Assignment — Write each line again exactly as it is, from the opening line of the records below through the one containing "Calculated properties", and add nothing.

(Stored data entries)

compound & symmetry & theory & magnetic moment at the terbium sites with 4f moments omitted [μ_B] \\
\hline
MgTb$_2$ & I4/mmm & DFT-r2SCAN & 0.21 \\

{"formula": "Ba3BO3P", "sg": "P63/mmc, no. 194", "xc": "HSE06", "calculated Eg (direct) [eV]": 2.52}
{"formula": "ZnBeTe2", "sg": "I-42d", "xc": "HSE06", "calculated Eg (direct) [eV]": 2.87}
{"formula": "ordered Cs0.5Li0.5YS2", "sg": "Cmcm, no. 63", "xc": "r²SCAN+rVV10", "calculated Eg (direct) [eV]": 2.36}
{"formula": "Cs2Ba2O3", "sg": "P21/c", "xc": "HSE06", "calculated Eg (direct) [eV]": 3.14}
{"formula": "BeBaSiO4", "sg": "Cm, no. 8", "xc": "HSE06", "calculated Eg (direct) [eV]": 6.38}
{"formula": "CdSr3S4", "sg": "Pmmm, no. 47", "xc": "HSE06", "calculated Eg (direct) [eV]": 2.82}
{"formula": "MnZn4Te4Se", "sg": "I-4, no. 82", "xc": "HSE06", "calculated Eg (direct) [eV]": 2.44, "calculated Eg (with SOC) [eV]": 2.25}
{"formula": "Sc2(SeO3)2(SeO4)", "sg": "P21/c", "xc": "HSE06", "calculated Eg (direct) [eV]": 5.73}
{"formula": "Cr2P3O11", "sg": "C2/c, no. 15", "xc": "r²SCANh", "calculated Eg (direct) [eV]": 0.54, "ρ [g/cm^3]": 3.27, "signed distance to the hull of all other phases (positive above) [meV per atom]": 32}
{"formula": "manganese tungstate", "sg": "P2/c, no. 13", "xc": "r²SCAN+U", "calculated Eg (direct) [eV]": 2.68}
{"formula": "stannite-type GaZn2CuSe4", "xc": "HSE06", "calculated Eg (direct) [eV]": 1.76, "calculated Eg (with SOC) [eV]": 1.68, "ρ [g/cm^3]": 5.31, "signed distance to the hull of all other phases (positive above) [meV per atom]": 3}
{"formula": "chalcopyrite copper aluminum diselenide", "lab value": "band gap 2.67 eV (295 K), band gap 2.71 eV (chalcopyrite)", "xc": "HSE06", "calculated Eg (direct) [eV]": 2.28, "calculated Eg (with SOC) [eV]": 2.24}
Calculated properties

crystal; space group; system; experimental value; functional; remark; mean atomic volume [Å3/atom]
rhombohedral Sc2SeTe2; No. 160; -; -; r²SCAN+rVV10; -; 28.0
tetragonal MoFeGa; No. 107; -; -; HSE06; doubtful; 12.8
Cr3AgSe8; C2/m; spins alternating (010) planes; -; PBEsol; -; 22.4
anticotunnite Li2O; -; -; Li2O (Fm-3m): volume = 8.19 Å³/atom (diffraction); HSE06; -; 7.5
trigonal MgAl2GeO6; No. 164; (0001)-plane biaxial strain: -0.8%; -; PET-OMAD-S+D3(BJ) (machine-learned potential); -; 10.3
orthorhombic Rb2PdF3Cl; No. 38; -; -; SevenNet-0 (machine-learned potential); -; 23.9
scheelite-type BaMoO4; No. 88; -1.5% strain applied along the [100] axis; unstrained BaMoO4 (I41/a): volume = 16.67 Å³/atom (298 K, diffraction); PET-MAD-S 1.6 (machine-learned potential); -; 16.7
orthorhombic Y4AgAl3; No. 25; -; -; BEEF-vdW; -; 24.7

Answer area —
compound & symmetry & theory & magnetic moment at the terbium sites with 4f moments omitted [μ_B] \\
\hline
MgTb$_2$ & I4/mmm & DFT-r2SCAN & 0.21 \\

{"formula": "Ba3BO3P", "sg": "P63/mmc, no. 194", "xc": "HSE06", "calculated Eg (direct) [eV]": 2.52}
{"formula": "ZnBeTe2", "sg": "I-42d", "xc": "HSE06", "calculated Eg (direct) [eV]": 2.87}
{"formula": "ordered Cs0.5Li0.5YS2", "sg": "Cmcm, no. 63", "xc": "r²SCAN+rVV10", "calculated Eg (direct) [eV]": 2.36}
{"formula": "Cs2Ba2O3", "sg": "P21/c", "xc": "HSE06", "calculated Eg (direct) [eV]": 3.14}
{"formula": "BeBaSiO4", "sg": "Cm, no. 8", "xc": "HSE06", "calculated Eg (direct) [eV]": 6.38}
{"formula": "CdSr3S4", "sg": "Pmmm, no. 47", "xc": "HSE06", "calculated Eg (direct) [eV]": 2.82}
{"formula": "MnZn4Te4Se", "sg": "I-4, no. 82", "xc": "HSE06", "calculated Eg (direct) [eV]": 2.44, "calculated Eg (with SOC) [eV]": 2.25}
{"formula": "Sc2(SeO3)2(SeO4)", "sg": "P21/c", "xc": "HSE06", "calculated Eg (direct) [eV]": 5.73}
{"formula": "Cr2P3O11", "sg": "C2/c, no. 15", "xc": "r²SCANh", "calculated Eg (direct) [eV]": 0.54, "ρ [g/cm^3]": 3.27, "signed distance to the hull of all other phases (positive above) [meV per atom]": 32}
{"formula": "manganese tungstate", "sg": "P2/c, no. 13", "xc": "r²SCAN+U", "calculated Eg (direct) [eV]": 2.68}
{"formula": "stannite-type GaZn2CuSe4", "xc": "HSE06", "calculated Eg (direct) [eV]": 1.76, "calculated Eg (with SOC) [eV]": 1.68, "ρ [g/cm^3]": 5.31, "signed distance to the hull of all other phases (positive above) [meV per atom]": 3}
{"formula": "chalcopyrite copper aluminum diselenide", "lab value": "band gap 2.67 eV (295 K), band gap 2.71 eV (chalcopyrite)", "xc": "HSE06", "calculated Eg (direct) [eV]": 2.28, "calculated Eg (with SOC) [eV]": 2.24}
Calculated properties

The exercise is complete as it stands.